Everywhere Youngkin went, he saw that the energy was with the crowds — and they dragged him to his conscience. The decision to overrule liberal consultants and sign a pledge against critical race theory was the first indication of change — and a change in his own momentum that saw him beat out the favorite for the nomination.

As the campaign wore on, Terry McAuliffe could have written Youngkin’s advertisements for him, doubling down on race education and teacher supremacy. While even the thickest of consultants could have weaponized these gaffes, Younkin went further.

“But, friends,” Youngkin told a crowd in the final days of the race, “let me be clear:”

One of the things we’re not going to do in our schools is teach our children to view everything through a lens of race. We know it’s not right. We know in our heart. I mean, we’re all of one body in Christ.
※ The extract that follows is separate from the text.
First-principles data

rev-vdW-DF2 predicts that Zr4Ta (P-1) has a computed band gap Eg of 0.00 eV. DFT (LDA) predicts that WGe (P213) (uniaxial strain ∥ [111]: -4.5%) has a computed band gap Eg of 0.00 eV. DFT-PBEsol gives Cu3Au-type Pt3Sn ((111) biaxial strain, ε = -0.5%) a computed band gap Eg of 0.00 eV. DFT-HSE06 gives rhombohedral LaGaO3 (uniaxial strain ∥ [1-100]: +3.6%) a computed band gap Eg of 5.21 eV. In the lab, unstrained LaGaO3 (orthorhombic perovskite, Pnma) shows a band gap of 4.4 eV.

Q: What does GGA-PBE give for HgY [Pm-3m]?
A: The calculated E_g is 0.0 eV.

How in the world can we teach our children to be divided up into buckets with one group being privileged, another group being victims? That’s just not right. It steals their dreams. We know that.

Calling on Christ to elucidate the evils of racism is no basic consultant talk: it’s a style of conservatism steeped in the culture wars — the wars Democrats believed they had the capital to wage when when they won in 2020; the wars that Virginia’s parents decided to answer.